Improve custom NER model performance for different input texts


I trained a custom NER model using spaCy 3.6.0 a while ago, specialized in recognizing two labels (HARDSKILL, SOFTSKILL) in 15K manually labeled job posting texts (using Prodigy Local). It performed acceptably when the input text was a job posting, but its quality got reduced when the input was something else (i.e., a curriculum or a syllabus). To improve the performance, I know I must do some further training, but I have the following queries:

  • Should I train one isolated model per type of input text (i.e., one custom NER model more for syllabi, and another one for curricula), or can I "resume" the training of my current model, gathering samples for the input texts where my current model is performing poorly? (i.e. re – train my current NER model with more samples with texts of syllabi and curricula)
    • If I need to train "one specialized model per type of input text", how to "chain" the predictions? (i.e. how to "intersect" the entities retrieved by model1 + model2 + model 3 without having overlapping spans?) I was thinking in something like this, but I do not know if it would be the right approach.
    • If on the contrary, I can "re – train my current custom NER model with more text of the poorly-performing types of texts", is there any command I could use to do this re – training of the model? Any additional recommendations or readin material? BTW, I will probably label the new texts using prodigy.
    • To avoid confusions, just focus in the suggestion given as possible answer.

Thanks and BR,


Hi @dave-espinosa,

Whether training training separate NER models per data type will be more effective than training one model depends a bit on how different the data types are and how much data you have available per each type. Honestly, I think it's hard to say upfront and you can get the best answer through experimentation.
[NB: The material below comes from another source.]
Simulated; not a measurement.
{"formula": "NaYbAs2O7", "space_group": "C2", "property": "refractive index and optical absorption", "method": {"name": "r²SCAN by independent particles, moved to HSE06's gap, without excitons, local fields, phonons or spin–orbit coupling", "program": "dft", "known_error": "We have no test on compounds of ytterbium, and in our tests on 54 other crystals with direct gaps over 1.2 eV, it missed the refractive index measured below the gap by 3% on average."}, "notes": ["Spin–orbit coupling, which is left out, splits a partly filled f shell, and may change the gap and this spectrum markedly.", "The onsets share the error of HSE06's gap. We have no test on such magnets, and in our tests on 44 magnetic insulators of 3d metals HSE06 missed the measured gap by 0.7 eV on average.", "Coordinates of k are in the reciprocal axes of the conventional cell.", "The remaining notes are on the crystal's structure and ground state.", "r²SCAN binds trivalent Yb too weakly, by about 0.6 eV for each Yb atom beyond its usual error, and divalent YbCl₂ by 0.4, in our tests against measurement. It also puts Yb's filled 4f levels too high, which narrows the gap of a compound of divalent Yb or closes it.", "Beside the open 4f shell of trivalent Ce, Eu or Yb, the gap in r²SCAN usually opens at the 4f levels, and was 4 to 8 times too narrow in our tests on five oxides.", "With spin–orbit coupling a gap in r²SCAN is usually too narrow, so it needn't be nearer the real one than the gap without.", "r²SCAN can choose the wrong magnetic order, or give one to a crystal that really has none."], "caution": "Some of these results are doubtful; see the notes after them.", "structure": {"cell": {"a": 7.065, "b": 9.067, "c": 4.939, "beta": 102.31}, "sites": [["Na", "2a", 0, 0, 0], ["Yb", "2a", 0, 0.6154, 0], ["As", "4c", 0.2132, 0.2869, 0.4152], ["O", "2b", 0, 0.2192, 0.5], ["O", "4c", 0.1263, 0.7992, 0.2847], ["O", "4c", 0.1759, 0.4484, 0.2529], ["O", "4c", 0.244, 0.6507, 0.7919]], "relaxed_in": "r²SCAN", "starting_structure": "a calculated one from the Alexandria database"}, "values": {"refractive_index_at_long_wavelengths": 1.61, "electronic_permittivity": 2.58, "refractive_index_at_589_nm": 1.62, "refractive_index_at_589_nm_by_polarisation": {"at 20° from a": 1.6, "at 32° from c": 1.62, "along b": 1.63}, "birefringence_at_long_wavelengths": 0.022, "birefringence_at_589_nm": 0.022, "abbe_number": 81, "onset_of_direct_absorption_at_1_per_μm_eV": 5.21, "onset_above_band_gap_eV": 0.0, "onset_of_direct_absorption_at_10_per_μm_eV": 9.38, "direct_absorption_at_589_nm_per_μm": 0, "efficiency_of_an_ideal_solar_cell_0.5_μm_thick_by_direct_absorption_percent": 0.0}, "ground_state": {"method": "r²SCAN", "program": "dft", "energy_above_hull_meV_per_atom": 4, "magnetic_order": "ferromagnetic", "kind_of_order_is_decided_in_this_method": false}, "notes_on_the_results": {"notes": ["The shift to HSE06's gap, of 4.18 eV, is probably set by d or f levels. It would then be false for the other transitions, and this spectrum far from the real one.", "Every transition is moved up by 4.18 eV, which makes the least direct gap 5.21 eV, as in HSE06. That is also its band gap.", "The transition across r²SCAN's least direct gap, at the zone-boundary point k = (0, 0, 0.5), is forbidden or nearly so: its Kane energy 2|p|²/m is under 0.01 eV. No transition at that point up to 3.0 eV higher has a mean Kane energy of 1 eV.", "The polarisations' onsets lie close together: their spread, from where one reaches 1 per μm to where all do, is 0.06 eV.", "Up to 12 eV, the mean ε₂, smoothed by 0.1 eV, has a peak of 0.30 at 6.2 eV.", "The shift exceeds the gap that it corrects, so the strength of the absorption near the edge is uncertain. Where that absorption is strong, the index is uncertain too, even at long wavelengths. In a magnet one shift for all transitions is crude, and those within an ion's own shell, which colour many such crystals, are missing. r²SCAN misplaces the f levels of Yb, so the transitions from or to them are unreliable.", "The remaining notes are on the crystal's structure and ground state.", "The magnetic order is undecided, since the lowest states are too close to rank with confidence.", "The gap depends on the order: in r²SCAN and on the same k-points, another state, with opposed spins and no net moment, has a gap that is 0.06 eV wider."]}, "run_times": {"this_property": ["HSE06 single point with band energies (11 atoms, 54 k-points, bands at 5 k-points, spin-polarised): 4.5 min on 16 vCPUs (Intel Xeon).", "r²SCAN single point with independent-particle optics, 2 runs (11 atoms, 288 k-points, spin-polarised): 1.9 min (1 k-point for the optics, 20 empty bands) and 5.4 min (39 empty bands, k·p interpolation between the k-points) on 16 vCPUs (Intel Xeon).", "Together these used 3.2 vCPU-hours."]}}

For option 1) i.e. one NER per data type, I think you'd need a custom spacy pipeline per each (along the lines of the example from the spaCy board) and then add another component that would implement some logic for choosing the final prediction - probably choosing the prediction from the model with the highest confidence?

For option two 2) I think the best strategy would be to add new data to the dataset and annotate it with prodigy teachwhich will serve the examples that the model is most unsure of first.

When you add the samples of new data types (syllabi and curricula) it's probably best to add some data type identifier to the meta of each example so that you can easily do your experimentation.